* [Adeos-main] Deadlock-prone ipipe_critical_enter
@ 2010-08-17 11:17 Jan Kiszka
2010-08-17 11:21 ` Gilles Chanteperdrix
2010-08-17 15:33 ` Philippe Gerum
0 siblings, 2 replies; 6+ messages in thread
From: Jan Kiszka @ 2010-08-17 11:17 UTC (permalink / raw)
To: adeos-main
Hi,
it turned out ipipe_critical_enter is broken on SMP > 2 CPUs: On one
CPU, Linux may have acquired an rwlock for reading when being preempted
by the critical IPI. On some other CPU, Linux may have entered
write_lock_irq[save] before the IPI arrived. The reader will be stuck in
__ipipe_do_critical_sync, the writer in __write_lock_failed - forever.
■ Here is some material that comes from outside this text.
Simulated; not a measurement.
{"formula": "Y2MoO3(SeO3)3", "space_group": "P-1", "property": "point defect", "of": {"defect": "Mg on Y's site", "site": ["Y", "2i", 0.2676, 0.3608, 0.4909]}, "method": {"name": "r²SCAN supercell at one k-point, searched from several starting structures in PBEsol, corrected for its size, and set against HSE06's band edges", "program": "VASP 6.6.1, with our DFT code for the band edges and the permittivity, and pydefect 0.10.1 for the correction", "known_error": "Twenty-four acceptors' levels were 0.26 eV from measured ones on average, and mostly too deep, and localised holes were up to 0.8 eV too deep; formation energies were 0.5 eV off for Schottky and Frenkel pairs, nearly all in halides, and a like calculation of neutral oxygen vacancies was 0.8 eV off."}, "notes": ["Only the nearest neighbours are listed, so longer bonds may be left out. In such a compound of Mo, HSE06's gap may be too wide as well as too narrow, and the levels' depths err with it. The edges' error also passes into the formation energies of charged states, and of those with a shallow or localised carrier.", "The remaining notes are on the crystal's structure and ground state.", "In a wide-gap oxide of Ti, V, Nb, Ta, Mo or W, the gap in r²SCAN is typically 0 to 15% below the measured edge of absorption, by our tests."], "caution": "Some of these results are doubtful; see the notes after them.", "values": {"host_band_gap_eV": 4.18, "stable_charges": null, "transition_levels": [{"charges": "+2/+1", "above_valence_band_eV": null, "below_conduction_band_eV": null}, {"charges": "+1/0", "above_valence_band_eV": null, "below_conduction_band_eV": null}, {"charges": "0/-1", "above_valence_band_eV": 1.1, "below_conduction_band_eV": 3.09, "kind": "hole localised at the defect"}], "formation_energy_with_fermi_level_at_valence_band_top_eV": {"+2": 1.17, "+1": null, "0": 1.95, "-1": 3.04}, "formation_energy_with_fermi_level_in_mid_gap_eV": 0.95, "growth_for_these_energies": {"favours_the_defect": "most", "chemical_potentials_from_elements_at_0_K_eV": {"Mg": -5.57, "Y": -9.32}, "in_equilibrium_with": ["O₂ gas at 1000 K and 1 bar", "solid MoO₃ from the Materials Project", "solid MgMoO₄ from the Materials Project", "solid MgSe₂O₅ from the Materials Project"]}, "unpaired_electrons": {"+2": 1, "+1": 0, "0": 1, "-1": 0}}, "structure": {"cell": {"a": 6.513, "b": 7.086, "c": 10.783, "alpha": 84.84, "beta": 73.19, "gamma": 86.46}, "sites": [["Y", "2i", 0.2027, 0.1825, 0.1686], ["Y", "2i", 0.2676, 0.3608, 0.4909], ["Mo", "2i", 0.2782, 0.1077, 0.7946], ["Se", "2i", 0.2026, 0.6604, 0.2167], ["Se", "2i", 0.2123, 0.8599, 0.5064], ["Se", "2i", 0.3424, 0.6368, 0.8578], ["O", "2i", 0.0402, 0.1916, 0.393], ["O", "2i", 0.0593, 0.8723, 0.1959], ["O", "2i", 0.0816, 0.6001, 0.3816], ["O", "2i", 0.1, 0.4996, 0.149], ["O", "2i", 0.1775, 0.8287, 0.8208], ["O", "2i", 0.2133, 0.1665, 0.9549], ["O", "2i", 0.2817, 0.0381, 0.5831], ["O", "2i", 0.3062, 0.3255, 0.7011], ["O", "2i", 0.3585, 0.662, 0.5403], ["O", "2i", 0.4269, 0.3453, 0.2706], ["O", "2i", 0.4499, 0.7282, 0.9617], ["O", "2i", 0.4533, 0.9752, 0.2323]], "relaxed_in": "r²SCAN", "starting_structure": "a measured one from the Crystallography Open Database"}, "ground_state": {"method": "r²SCAN", "program": "our DFT code", "energy_above_hull_meV_per_atom": 0, "magnetic_order": "none"}, "notes_on_the_results": {"notes": ["Charges from +3 to −1 were calculated, in a supercell of 108 atoms whose images lie 9.9 Å apart. There, at one mean-value k-point, away from Γ, VASP relaxed 20 defect structures with PBEsol, and then, with r²SCAN, the best at each charge that the defect held. A relaxation stops, often at its first step in the second functional, once it is predicted to gain under 4 meV more in the first or 8 meV in the second, and that gain is counted. One that runs out of steps may have up to 50 meV left. The size correction (after Kumagai and Oba) uses a static permittivity of 9.2 to 13.0 by axis. Of two sites it is on the one that is lowest at a charge of −1, by 0.10 eV in PBEsol. Its other charges were started only there, and on another site its levels may differ.", "Aligned by the mean electrostatic potential, HSE06's valence-band top lies 0.60 eV below r²SCAN's, and its conduction-band bottom 0.36 eV above r²SCAN's, whose gap is 3.22 eV with the supercell's settings. Unless it is said below, a deep level stays put while those edges move, so its depth changes by that edge's shift.", "The charges' crossing (+2/−1) lies 0.62 eV above the valence-band top. At the level (0/−1) the hole is localised on and around one Se (one with 3 O neighbours). Its energy is taken from the orbital that it empties, in the distorted cell with that orbital filled, since r²SCAN would spread it out, and moves with the valence-band top from r²SCAN to HSE06. In our tests holes that spread this far over their neighbours came out 0.2 to 0.3 eV too deep in a cell of the usual size.", "At a charge of −1, it has 7 O at 2.20 to 2.58 Å, where Y had 8 O at 2.31 to 2.47 Å (of which 1 O is now 2.71 Å away). At a charge of +2, with one unpaired electron and 89% of the atoms' spin on two O, it has 6 O at 2.05 to 2.59 Å, where Y had 8 O at 2.31 to 2.47 Å (of which 2 O are now 2.78 to 3.37 Å away), and lies 0.7 Å off the site, and one O atom has moved 1.4 Å off its site, and two O have formed a bond of 1.33 Å. At a charge of 0 the defect has the localised hole. 27% of its orbital is on one Se, with 51% in all on three O nearby. The Se's 3 bonds to O, of 1.71 to 1.74 Å, shorten by 0.05 Å. Farther out, one Mg at 3.53 Å moves most, by 0.22 Å outwards.", "At a charge of +1 it or the atoms near it can rearrange, but the best such structure that was found misses being stable by 0.42 eV where it comes nearest: it has 6 O at 2.06 to 2.46 Å, where Y had 8 O at 2.31 to 2.47 Å (of which 2 O are now 2.74 to 3.14 Å away), and lies 0.5 Å off the site, and one O atom has moved 1.2 Å off its site, and two O have formed a bond of 1.44 Å.", "The following capture's numbers are only for information, and aren't settled, since the carrier is loosely trapped, and in GaN such a one's emission came out 0.8 eV too low. At a charge of 0 the defect can capture an electron from the conduction-band bottom, which frees 3.09 eV. The atoms then move, by 3.0 amu^½ Å in mass-weighted distance, and give 0.94 eV to phonons, so the emission peaks at 2.14 eV. Of that relaxation, 0.24 eV is the correction for the cell's size, mostly for the ions' polarisation beyond it. The motion and its forces are only those within the cell. By the forces that set off that motion, the phonons' mean energy is 70 meV, and so the Huang–Rhys factor is 13. That makes the band 0.60 eV wide at half its height in the cold, and 0.65 eV at 300 K. The two states' parabolas cross 1.2 eV up, which is the classical barrier to capture without light. Any error in HSE06's gap passes into these energies.", "The closed shell at a charge of +1 came out unstable beside a stable open one, from whose structure it wasn't started. So a lower form or spin of it may have been missed, and its energy and levels aren't settled. By this method a hole also traps itself in the perfect crystal, by 0.62 eV, so no more than the rest of its depth binds it to the defect.", "These numbers aren't settled, and are only for information. The charges that came out stable are +2, 0 and −1. With the Fermi level at the valence-band top, the formation energy came out at 1.98 eV at a charge of +1. Counted from the valence-band top, the runs put the level (+2/0) at 0.39 eV.", "O₂ is taken as no richer than at 1000 K and 1 bar, and all else is at 0 K. With the Fermi level less than 1.14 eV below the conduction-band bottom its energy is below zero, so it would form until it had pushed the Fermi level back."]}, "run_times": {"this_property": ["Our DFT code, r²SCAN single point (36 atoms, 24 k-points): 10 s on 16 vCPUs (AMD EPYC).", "Our DFT code, HSE06 single point with band energies (36 atoms, 12 k-points, bands at 3 k-points): 4.8 min on 16 vCPUs (AMD EPYC).", "Our DFT code, r²SCAN single point with band energies (36 atoms, 48 k-points, bands at 4 k-points): 17 s on 16 vCPUs (AMD EPYC).", "Our DFT code, r²SCAN DFPT Γ-point phonons, permittivity and Born charges with their ground state (36 atoms, 24 k-points, further k-points of its own for the field's response): 2.1 min on 16 vCPUs (AMD EPYC).", "pydefect, finite-size charge corrections, 30 runs: 2 to 6 s each on 4 vCPUs (AMD EPYC), summing to 89 s.", "Its runs, timed or not, include those on the perfect crystal, and any on an element, but not those behind its hull of competing phases."]}}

First seen on real silicon (once per "few" hundreds of boots), finally
caught under KVM and nailed down.
Two approaches to resolve this issue come to my mind so far. The first
one is to restart the whole ipipe_critical_enter after some (how many?)
cycles of futile waiting. The other is to accept the critical IPI even
if the top-most domain is stalled (as it sits in write_lock_irq), but
I'm not 100% that our optimistic IRQ mask will always allow this when
Linux is on the top (I assume we can safely require other domains to
avoid such deadlocks by design).
Comments? Better ideas?
Jan
--
Siemens AG, Corporate Technology, CT T DE IT 1
Corporate Competence Center Embedded Linux
^ permalink raw reply [flat|nested] 6+ messages in thread
* Re: [Adeos-main] Deadlock-prone ipipe_critical_enter
2010-08-17 11:17 [Adeos-main] Deadlock-prone ipipe_critical_enter Jan Kiszka
@ 2010-08-17 11:21 ` Gilles Chanteperdrix
2010-08-17 11:34 ` Jan Kiszka
2010-08-17 15:33 ` Philippe Gerum
1 sibling, 1 reply; 6+ messages in thread
From: Gilles Chanteperdrix @ 2010-08-17 11:21 UTC (permalink / raw)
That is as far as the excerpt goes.